Task directions:
The full listing below is to be written out exactly.

Raw data:
PBEsol predicts that Bi₂O₂Se (bismuth oxyselenide) (I4/mmm) (under uniaxial strain of +0.5% in the [001] direction) has a mean transverse strain of -0.086 %.

PBEsol predicts that K₄AgCl₅ (R3̄m) has a formation energy of -1.67 eV per atom.

r2SCAN predicts that WMoRu2 (Pmmm) has a volume of 14.7 Å³ per atom.

PET-OMAD-S+D3(BJ) (machine-learned potential) gives HfSeS (P3̄m1) (superlattice period 4 + 4) a mean lattice thermal conductivity at 300 K of 7.502 W/(m K), a lattice thermal conductivity across the c axis at 300 K of 10.20 W/(m K), a lattice thermal conductivity along the c axis at 300 K of 2.098 W/(m K) and a mean lattice thermal conductivity at 300 K with a single isotope of each element of 7.612 W/(m K).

optB88-vdW predicts that PtGeSe2Te2 [P-1] has a density of states within about 0.4 eV of the Fermi level of 0.429 states/eV per atom.
LDA predicts that Ta2Te3Se [No. 164] has a density of states within about 0.4 eV of the Fermi level of 0.544 states/eV per atom.
HSE06 gives Sr2Pt2Si5Ge [No. 38] a density of states within about 0.4 eV of the Fermi level of 0.254 states/eV per atom and an energy of mixing from SrPtGe3 and SrPtSi3 in the I4mm structure of 0.661 meV/atom.
PBEsol gives CoTi [P4/mmm] (on the lattice of CoMn) (remark: doubtful) a density of states within about 0.4 eV of the Fermi level of 1.213 states/eV per atom.
HSE06 predicts that WNbS2Te2 [No. 8] has a density of states within about 0.4 eV of the Fermi level of 0.377 states/eV per atom.
PBEsol gives tricopper germanide [No. 123] (on the lattice of Pd3Ge) a density of states within about 0.4 eV of the Fermi level of 0.358 states/eV per atom.
PBEsol gives CaSn2 [P21/m] a density of states within about 0.4 eV of the Fermi level of 0.542 states/eV per atom.
r2SCAN+D3(BJ) predicts that In7N3As3Sb [Imm2] (-2.4% uniaxial strain along [001]) has a density of states within about 0.4 eV of the Fermi level of 0.109 states/eV per atom, an energy relative to the unstrained cell of 1.626 meV/atom and a uniaxial stress, positive in tension of -0.873 GPa.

We ran PBE+D3 on an ultrathin sheet of ordered Al0.375Ga0.625Te0.5Se0.25S0.25 (remark: doubtful) and found that its VBM depth below vacuum is 5.64 eV.

We ran GGA-PBEsol on Hg substituting for In in InBi [F-43m] (1 in 16) and found that its a is 6.693 Å, its doped-site bond distance d_avg, averaged over the 4 nearest neighbours is 2.861 Å and its relative change in mean atomic volume is -0.385 %.

When ordered Cs0.5Rb0.5Br0.5I0.5 [I4/mmm] is calculated with GGA-PBEsol, the static k value is 8.6.

We ran r²SCAN on cadmium incorporated on the gallium sublattice in ZnAlGaSe4 [I-4] (1 of 5 replaced) and found that its theoretical maximum gap around the Fermi energy is 2.453 eV and its theoretical HOMO-LUMO gap is 0.000 eV.

When ε-InSe is calculated with optB88-vdW (remark: doubtful: the gap is so narrow that the bands may be crossed or inverted), the theoretical Eg is 0.12 eV. When it is measured, the band gap is 1.31 eV (4 K, near-band-edge photoluminescence peak).

When tantalum incorporated on the niobium sublattice in NbWAl10 [P312] (1 of 4 replaced) is calculated with PET-MAD-S 1.6 (machine-learned potential), the substitution energy is 0.24 eV.

We ran LDA on an ordered ZnSe0.8Te0.2(11-20) slab [R3m] (d_slab = 6.0 Å) and found that its VBM depth below vacuum is 5.70 eV.

When SnPb3S4 [Pm-3m] is calculated with LDA, the V/N is 24.1 A^3/atom.

We ran LDA on a sheet of Mo3S4Se2 [Cm] (2 layers) (remark: doubtful) and found that its electron affinity is 4.00 eV.

When FeSbO4 [Cmmm] is calculated with GGA-PBEsol, the maximum site-projected spin moment is 3.691 μ_B.

We ran GGA-PBE on a slab cut parallel to the (100) plane of Au5Ag (film thickness ~14 Å, {111}-oriented with respect to the parent cubic axes, Zn in place of the outermost Au) and found that its mean NN distance is 2.835 Å, its vertical distance between the top and bottom atoms is 11.74 Å and its minimum distance d_min from a substitution site to any atom in the rest of the slab is 2.783 Å.

When a tetragonal TiH2(101) slab (d_slab = 10.2 Å) is calculated with r²SCAN, the average DOS within approximately ±0.2 eV of the Fermi level is 0.485 states/eV per atom.

When the (11-20) surface of TaGe2Sb [R3m] (7.3 Å film) is calculated with PET-OMat-S (machine-learned potential), the surface formation energy is 0.60 J m-2.

When ScInN2 [P3m1] is calculated with LDA (remark: doubtful), the direction-averaged hole mass mh (harmonic mean) is 0.659 mₑ.

When a sheet of LiBiBr4 [C2/m] (2 layers) is calculated with PBE+D3(BJ), the cleaving energy is 0.21 J m-2.

We ran GGA-PBE on ordered In0.5Ga0.5Sb [Cm] (remark: doubtful) and found that its Fermi-surface average of vF is 8.506 10⁵ m/s.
DFT results

* CaEuBr4 (space group P2/m): HSE06 calculated layer band gap 3.53 eV
* AuSbSe (space group Pc): HSE06 calculated layer band gap 1.86 eV
* C7H6CuN5 (space group P21): HSE06 calculated layer band gap 3.01 eV
* PS2 (space group C2): HSE06 calculated layer band gap 3.24 eV
* Pb2ZnO2Br2 (space group C2/m): HSE06 calculated layer band gap 3.94 eV
* MnS2 (space group C2/m): r²SCAN+rVV10 calculated layer band gap 0.62 eV
* USb2O6 (space group C2/m): HSE06 calculated layer band gap 3.79 eV
* ZrTeSe2 (space group P21/m): HSE06 calculated layer band gap 0.55 eV
* C14H12FeN2O6 (space group C2/c): HSE06 calculated layer band gap 2.51 eV
* TlReOCl4 (space group C2/m): r²SCAN+rVV10 calculated layer band gap 0.59 eV, calculated layer least direct gap 0.64 eV, calculated layer band gap with spin-orbit coupling 0.48 eV
* ZnAu2F8 (space group C2/m): HSE06 calculated layer band gap 3.99 eV
* SnHPO3 (space group Cc): HSE06 calculated layer band gap 5.17 eV
* Ag2ThBr8 (space group C2/m): r²SCAN+rVV10 calculated layer band gap 1.87 eV, calculated layer band gap with spin-orbit coupling 1.85 eV
* NaSCN·2H2O (space group P-1): HSE06 calculated layer band gap 5.21 eV
* Ti3SbS8 (space group R-3m): r²SCAN+rVV10 calculated layer band gap 0.00 eV
* MnS2O6F2 (space group P-3): HSE06 calculated layer band gap 6.53 eV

{"formula": "ordered Hf0.5Zr0.5SiO4", "sg": "Cm, no. 8", "case": "substitutional Nb on the Si site (Nb_Si) (site 1 of 2), sublattice concentration 1/6", "xc": "r2SCAN+D3(BJ)-ATM", "net spin magnetisation per cell [μ_B]": 1, "maximum spin magnetic moment on a single atom [μ_B]": 0.358}
{"formula": "In3P2Sb", "sg": "P3m1, no. 156", "case": "substitutional Ge on the Sb site (Ge_Sb), sublattice concentration 1/4", "xc": "r2SCANh", "remark": "doubtful", "net spin magnetisation per cell [μ_B]": 0.000, "maximum spin magnetic moment on a single atom [μ_B]": 0.000}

Answer to this task:
PBEsol predicts that Bi₂O₂Se (bismuth oxyselenide) (I4/mmm) (under uniaxial strain of +0.5% in the [001] direction) has a mean transverse strain of -0.086 %.

PBEsol predicts that K₄AgCl₅ (R3̄m) has a formation energy of -1.67 eV per atom.

r2SCAN predicts that WMoRu2 (Pmmm) has a volume of 14.7 Å³ per atom.

PET-OMAD-S+D3(BJ) (machine-learned potential) gives HfSeS (P3̄m1) (superlattice period 4 + 4) a mean lattice thermal conductivity at 300 K of 7.502 W/(m K), a lattice thermal conductivity across the c axis at 300 K of 10.20 W/(m K), a lattice thermal conductivity along the c axis at 300 K of 2.098 W/(m K) and a mean lattice thermal conductivity at 300 K with a single isotope of each element of 7.612 W/(m K).

optB88-vdW predicts that PtGeSe2Te2 [P-1] has a density of states within about 0.4 eV of the Fermi level of 0.429 states/eV per atom.
LDA predicts that Ta2Te3Se [No. 164] has a density of states within about 0.4 eV of the Fermi level of 0.544 states/eV per atom.
HSE06 gives Sr2Pt2Si5Ge [No. 38] a density of states within about 0.4 eV of the Fermi level of 0.254 states/eV per atom and an energy of mixing from SrPtGe3 and SrPtSi3 in the I4mm structure of 0.661 meV/atom.
PBEsol gives CoTi [P4/mmm] (on the lattice of CoMn) (remark: doubtful) a density of states within about 0.4 eV of the Fermi level of 1.213 states/eV per atom.
HSE06 predicts that WNbS2Te2 [No. 8] has a density of states within about 0.4 eV of the Fermi level of 0.377 states/eV per atom.
PBEsol gives tricopper germanide [No. 123] (on the lattice of Pd3Ge) a density of states within about 0.4 eV of the Fermi level of 0.358 states/eV per atom.
PBEsol gives CaSn2 [P21/m] a density of states within about 0.4 eV of the Fermi level of 0.542 states/eV per atom.
r2SCAN+D3(BJ) predicts that In7N3As3Sb [Imm2] (-2.4% uniaxial strain along [001]) has a density of states within about 0.4 eV of the Fermi level of 0.109 states/eV per atom, an energy relative to the unstrained cell of 1.626 meV/atom and a uniaxial stress, positive in tension of -0.873 GPa.

We ran PBE+D3 on an ultrathin sheet of ordered Al0.375Ga0.625Te0.5Se0.25S0.25 (remark: doubtful) and found that its VBM depth below vacuum is 5.64 eV.

We ran GGA-PBEsol on Hg substituting for In in InBi [F-43m] (1 in 16) and found that its a is 6.693 Å, its doped-site bond distance d_avg, averaged over the 4 nearest neighbours is 2.861 Å and its relative change in mean atomic volume is -0.385 %.

When ordered Cs0.5Rb0.5Br0.5I0.5 [I4/mmm] is calculated with GGA-PBEsol, the static k value is 8.6.

We ran r²SCAN on cadmium incorporated on the gallium sublattice in ZnAlGaSe4 [I-4] (1 of 5 replaced) and found that its theoretical maximum gap around the Fermi energy is 2.453 eV and its theoretical HOMO-LUMO gap is 0.000 eV.

When ε-InSe is calculated with optB88-vdW (remark: doubtful: the gap is so narrow that the bands may be crossed or inverted), the theoretical Eg is 0.12 eV. When it is measured, the band gap is 1.31 eV (4 K, near-band-edge photoluminescence peak).

When tantalum incorporated on the niobium sublattice in NbWAl10 [P312] (1 of 4 replaced) is calculated with PET-MAD-S 1.6 (machine-learned potential), the substitution energy is 0.24 eV.

We ran LDA on an ordered ZnSe0.8Te0.2(11-20) slab [R3m] (d_slab = 6.0 Å) and found that its VBM depth below vacuum is 5.70 eV.

When SnPb3S4 [Pm-3m] is calculated with LDA, the V/N is 24.1 A^3/atom.

We ran LDA on a sheet of Mo3S4Se2 [Cm] (2 layers) (remark: doubtful) and found that its electron affinity is 4.00 eV.

When FeSbO4 [Cmmm] is calculated with GGA-PBEsol, the maximum site-projected spin moment is 3.691 μ_B.

We ran GGA-PBE on a slab cut parallel to the (100) plane of Au5Ag (film thickness ~14 Å, {111}-oriented with respect to the parent cubic axes, Zn in place of the outermost Au) and found that its mean NN distance is 2.835 Å, its vertical distance between the top and bottom atoms is 11.74 Å and its minimum distance d_min from a substitution site to any atom in the rest of the slab is 2.783 Å.

When a tetragonal TiH2(101) slab (d_slab = 10.2 Å) is calculated with r²SCAN, the average DOS within approximately ±0.2 eV of the Fermi level is 0.485 states/eV per atom.

When the (11-20) surface of TaGe2Sb [R3m] (7.3 Å film) is calculated with PET-OMat-S (machine-learned potential), the surface formation energy is 0.60 J m-2.

When ScInN2 [P3m1] is calculated with LDA (remark: doubtful), the direction-averaged hole mass mh (harmonic mean) is 0.659 mₑ.

When a sheet of LiBiBr4 [C2/m] (2 layers) is calculated with PBE+D3(BJ), the cleaving energy is 0.21 J m-2.

We ran GGA-PBE on ordered In0.5Ga0.5Sb [Cm] (remark: doubtful) and found that its Fermi-surface average of vF is 8.506 10⁵ m/s.
DFT results

* CaEuBr4 (space group P2/m): HSE06 calculated layer band gap 3.53 eV
* AuSbSe (space group Pc): HSE06 calculated layer band gap 1.86 eV
* C7H6CuN5 (space group P21): HSE06 calculated layer band gap 3.01 eV
* PS2 (space group C2): HSE06 calculated layer band gap 3.24 eV
* Pb2ZnO2Br2 (space group C2/m): HSE06 calculated layer band gap 3.94 eV
* MnS2 (space group C2/m): r²SCAN+rVV10 calculated layer band gap 0.62 eV
* USb2O6 (space group C2/m): HSE06 calculated layer band gap 3.79 eV
* ZrTeSe2 (space group P21/m): HSE06 calculated layer band gap 0.55 eV
* C14H12FeN2O6 (space group C2/c): HSE06 calculated layer band gap 2.51 eV
* TlReOCl4 (space group C2/m): r²SCAN+rVV10 calculated layer band gap 0.59 eV, calculated layer least direct gap 0.64 eV, calculated layer band gap with spin-orbit coupling 0.48 eV
* ZnAu2F8 (space group C2/m): HSE06 calculated layer band gap 3.99 eV
* SnHPO3 (space group Cc): HSE06 calculated layer band gap 5.17 eV
* Ag2ThBr8 (space group C2/m): r²SCAN+rVV10 calculated layer band gap 1.87 eV, calculated layer band gap with spin-orbit coupling 1.85 eV
* NaSCN·2H2O (space group P-1): HSE06 calculated layer band gap 5.21 eV
* Ti3SbS8 (space group R-3m): r²SCAN+rVV10 calculated layer band gap 0.00 eV
* MnS2O6F2 (space group P-3): HSE06 calculated layer band gap 6.53 eV

{"formula": "ordered Hf0.5Zr0.5SiO4", "sg": "Cm, no. 8", "case": "substitutional Nb on the Si site (Nb_Si) (site 1 of 2), sublattice concentration 1/6", "xc": "r2SCAN+D3(BJ)-ATM", "net spin magnetisation per cell [μ_B]": 1, "maximum spin magnetic moment on a single atom [μ_B]": 0.358}
{"formula": "In3P2Sb", "sg": "P3m1, no. 156", "case": "substitutional Ge on the Sb site (Ge_Sb), sublattice concentration 1/4", "xc": "r2SCANh", "remark": "doubtful", "net spin magnetisation per cell [μ_B]": 0.000, "maximum spin magnetic moment on a single atom [μ_B]": 0.000}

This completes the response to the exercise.